Now, in accordance with the Federal Motor Carrier Safety Administration’s (FMCSA) congressionally mandated ELD compliance deadline, inspectors and roadside enforcement personnel can begin documenting violations and tackle drivers operating vehicles without a compliant device.

Peak body the American Trucking Associations, which backed and fought for the move, welcomed the milestone.

"Electronic logging devices have been legislated, promulgated and litigated – with Congress voting three times in the past five years in favor of this requirement and a federal court rejecting a challenge to the rule," ATA president and CEO Chris Spear says. 

"The time has finally come to retire decades-old, burdensome paper logs that consume countless hours and are susceptible to fraud and put the safety of all motorists first. The benefits of this rule exceed the costs by more than $1 billion, making it a rule the ATA can firmly support and easily adopt,"

Today marks the start of a new era of safety and efficiency for our industry and we thank the champions in the Department of Transportation and Congress who have gotten us to this point."

A rule requiring the use of an electronic logging device was first proposed in 2007, and was finalised in 2010 – but the rule now in effect is the result of bipartisan congressional agreement in 2012.

"We firmly believe that America's truck drivers – if they were operating legally within the hours-of-service rules before today – will see tremendous benefits in using an ELD," Spear says.

"Whether in reduced crashes, less time spent on paperwork or in fewer errors in their logbooks.

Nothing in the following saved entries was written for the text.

Relaxed crystal structures

Pt4Si (P4/nmm), relaxed in r2SCAN+rVV10:
{"group": "P4/nmm", "origin": 2, "cell": {"a": 3.936, "c": 9.83}, "sites": [["Pt", "2a", 0.75, 0.25, 0], ["Pt", "2c", 0.25, 0.25, 0.4996], ["Pt", "4f", 0.75, 0.25, 0.2904], ["Si", "2c", 0.25, 0.25, 0.1497]]}

CoAl6 (Cmcm), relaxed in r2SCAN+rVV10:
{"group": "Cmcm", "cell": {"a": 7.386, "b": 6.375, "c": 8.68}, "sites": [["Co", "4c", 0, 0.0363, 0.25], ["Al", "8e", 0.1792, 0, 0], ["Al", "8f", 0, 0.3537, 0.0996], ["Al", "8g", 0.1814, 0.7053, 0.25]]}

CoAl6 (Cmcm), relaxed in PBEsol:
{"group": "Cmcm", "cell": {"a": 7.407, "b": 6.407, "c": 8.705}, "sites": [["Co", "4c", 0, 0.037, 0.25], ["Al", "8e", 0.1791, 0, 0], ["Al", "8f", 0, 0.3539, 0.0996], ["Al", "8g", 0.1811, 0.7063, 0.25]]}

Ho3Ga4 (Immm), relaxed in r2SCAN+rVV10:
{"group": "Immm", "cell": {"a": 4.067, "b": 4.168, "c": 18.014}, "sites": [["Ho", "2a", 0, 0, 0], ["Ho", "4j", 0.5, 0, 0.1858], ["Ga", "4i", 0, 0, 0.4334], ["Ga", "4j", 0.5, 0, 0.3551]]}

Ta8Ir (I4/mmm), relaxed in r2SCAN+rVV10:
{"group": "I4/mmm", "cell": {"a": 9.699, "c": 3.313}, "sites": [["Ta", "8h", 0.3354, 0.3354, 0], ["Ta", "8i", 0.3327, 0, 0], ["Ir", "2a", 0, 0, 0]]}

ZrPd2 (I4/mmm), relaxed in r2SCAN+rVV10:
{"group": "I4/mmm", "cell": {"a": 3.429, "c": 8.657}, "sites": [["Zr", "2a", 0, 0, 0], ["Pd", "4e", 0, 0, 0.3372]]}

ZrPd2 (Immm), relaxed in r2SCAN+rVV10:
{"group": "Immm", "cell": {"a": 3.371, "b": 3.486, "c": 8.655}, "sites": [["Zr", "2a", 0, 0, 0], ["Pd", "4i", 0, 0, 0.3372]]}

"The data, as well as our members' experiences, with this technology tells us that ELDs reduce crashes, increase compliance with the hours rules and ultimately benefit our industry and the motoring public."

The road safety lobby also reacted positively.

"Today, jurisdictions around the country are implementing the ELD requirement," executive director Collin Mooney, of North American non-profit association Commercial Vehicle Safety Alliance (CVSA), says.

"Enforcement personnel have been trained in anticipation of the ELD rule and now that it is in effect, inspectors will be verifying hours-of-service compliance by reviewing records of duty status requirements electronically."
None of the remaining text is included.